PREVIOUSLY: “Al Jazeera viewership is going up in the United States because it’s real news,” RNC’s least favorite miniseries heroine Hillary Clinton explained in an old news clip that Al Jazeera America dredged up to show in its first hour of on-air existence this afternoon. “What Al Jazeera has done is achieve something that all of us … want to achieve and that is to make a contribution,” added Sen. John McCain, standing in front of a backdrop plastered with the new network’s name.

“We are here to tell the story, the way it happens — as it happens,” on-air talent Antonio Mora and Richelle Carey told viewers in the network’s opening moments. Voice-over Guy jumped in to tell viewers it’s creating “original American programming, from New York to San Francisco, with a rich mix of content “from home and around the world, because journalistic integrity knows no borders” as a guy rides by on a motorcycle sporting antlers on his helmet, representing America. Congratulations if you chose “integrity” as your drinking-game word for the network’s first hour of on-air life, though “community” also was a big player, and “Nashville” a surprising contender in that first hour, which wasn’t so much a news program as a one-hour infomercial for the network, during which were introduced some of its on-air personalities, including Joie Chen, Mora, Carey, Ali Velshi, etc.

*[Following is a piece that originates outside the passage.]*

Computed values

When rutile SnO2 (space group P42/mnm) is calculated with DFT-HSE06, the theoretical bandgap energy is 2.93 eV. In experiments on it, the band gap is 3.5 eV (rutile). When CsNaPbF6 (space group P312) is calculated with CAM-B3LYP, the theoretical lowest direct bandgap is 8.946 eV. When InGaSTe (space group P-3m1) (-1.5% biaxial strain parallel to (0001), zero out-of-plane strain) is calculated with r2SCAN+D3(BJ), the strain-induced change in total energy is 3.871 meV/atom and the mean biaxial stress (tension positive) is -1.523 GPa. We ran DFT-HSE06 on potassium wolframate (space group Fd-3m) and found that its theoretical bandgap energy is 6.53 eV. We ran mBEEF on caesium azide (space group R-3m) and found that its theoretical bandgap energy is 3.88 eV. When CdHg2ZnTe3S (space group Cm) is calculated with DFT-PBEsol, the volume is 30.2 A^3/atom. We ran SevenNet-l3i5 (machine-learned potential) on ScIr2Ga (space group Fm-3m) and found that its lowest zone-center optical phonon frequency (negative if imaginary) is 108.3 cm-1. When IrAl7 (space group Cmmm) is calculated with PET-MAD-S 1.6 (machine-learned potential), the bulk modulus B is 116 GPa. We ran SevenNet-0 (machine-learned potential) on Au2PdIn (space group I-4m2) and found that its bulk modulus B is 128 GPa. When AgB (space group P-3m1) (at the lattice parameters of PtB) is calculated with DFT-r2SCAN, the ⟨dNN⟩ is 1.949 angstrom and the average of the 4 shortest interatomic distances from the Ag site is 2.338 angstrom. We ran SCAN on SnGeSSe3 (space group P3m1) (remark: doubtful: the gap is so narrow that the bands may be inverted) and found that its reciprocal of the direction-averaged inverse hole effective mass is 0.432 mₑ. We ran DFT-r2SCAN on RbKMgH4 (space group I4mm) (remark: without LO-TO splitting) and found that its ω_max(Γ) is 1105 cm-1. When Ti2MoSn (space group Ama2) is calculated with r2SCAN+SOC, the theoretical bandgap energy is 0.00 eV. When TaCu2In (space group Fm-3m) (+3% biaxial strain in the (110) plane) is calculated with PET-OMat-S (machine-learned potential), the volume is 16.1 A^3/atom. When LiO8 (space group C2) ((001) in-plane biaxial strain of -0.8%) is calculated with DFT-r2SCAN, the unit-cell parameter a is 7.661 angstrom, the unit-cell edge length b is 5.964 angstrom, the lattice constant c is 4.976 angstrom, the density is 2.488 g/cm3 and the lattice strain Δd/d0 of the (001) planes is 0.200 %. When PbGe3Si (space group Imm2) (+3% uniaxial strain along [010]) is calculated with DFT-r2SCAN, the first-shell Ge bond distance (max.) is 2.690 angstrom and the mean ε_trans is -0.753 %. When Na2TlBiI4Br2 (space group P1) is calculated with vdW-DF-C09 (remark: doubtful: it includes the strain energy of another functional's geometry), the formation enthalpy is -1.23 eV/atom. We ran DFT-r2SCAN on SC16 gallium monoarsenide and found that its volume is 21.1 A^3/atom. When GaAs (F-43m) is measured, the volume is 22.59 Å³/atom (diffraction). We ran PBEsol+D3(BJ) on NaLuO2 (space group P63/mmc) (+2% uniaxial strain along [1-100]) and found that its relative permittivity εr (electronic contribution, averaged over directions) is 3.731 and its orientationally averaged refractive index in the long-wavelength limit is 1.931. When SrTa2O6 (space group P-31m) is calculated with N12-SX, the theoretical bandgap energy is 6.18 eV. Measurements on SrTa2O6 (phase not stated) find a band gap of 4.4 eV (powder). When In3Al2SbSe6 (space group C2/m) is calculated with DFT-HSE06, the theoretical lowest direct bandgap is 0.659 eV. When RbBrF2 (space group R-3m) is calculated with SevenNet-l3i5 (machine-learned potential) (remark: doubtful: it relaxed to a cell whose proportions differ from the given one's by over 8%; without LO-TO splitting), the ω_max(Γ) is 365 cm-1. When BaBiBS4 (space group C2/m) is calculated with DFT (LDA), the volume is 22.9 A^3/atom. Measurements on it find a volume of 24.76 Å³/atom (293 K, diffraction). When Nb2W5 (space group R-3m) ((0001) in-plane biaxial strain of +1%) is calculated with PET-MAD-S 1.6 (machine-learned potential), the volume is 16.7 A^3/atom.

Related: Al Jazeera America’s Interim CEO: Network’s Name Not A Liability
Chen, who’s anchoring the network’s evening news program America Tonight, got by far the most airtime in the first hour, talking about “great storytelling,” “great journalism” and “great opportunity.” Added Velshi, who’s hosting new Real Money, “It’s about exposition.” Although there was loads of talk about the network’s Nashville bureau in that first hour — one of 12 around the country and also including Washington D.C., Chicago, Detroit, Los Angeles, Seattle, New Orleans, Dallas, Denver, Miami, and San Francisco — the network pointed out proudly, over a shot of the Statue of Liberty, that it will be headquartered in New York City, the “media center of America” and the cultural center of the world. New York’s also one of the places you could not see the launch — because Time Warner Cable announced back when Al Gore’s low-budget network Current TV was being sold to Al Jazeera to create the new network that this is not what it had signed on for. The two sides are still talking, Al Jazeera’s interim CEO said in a recent phone news conference call with the press.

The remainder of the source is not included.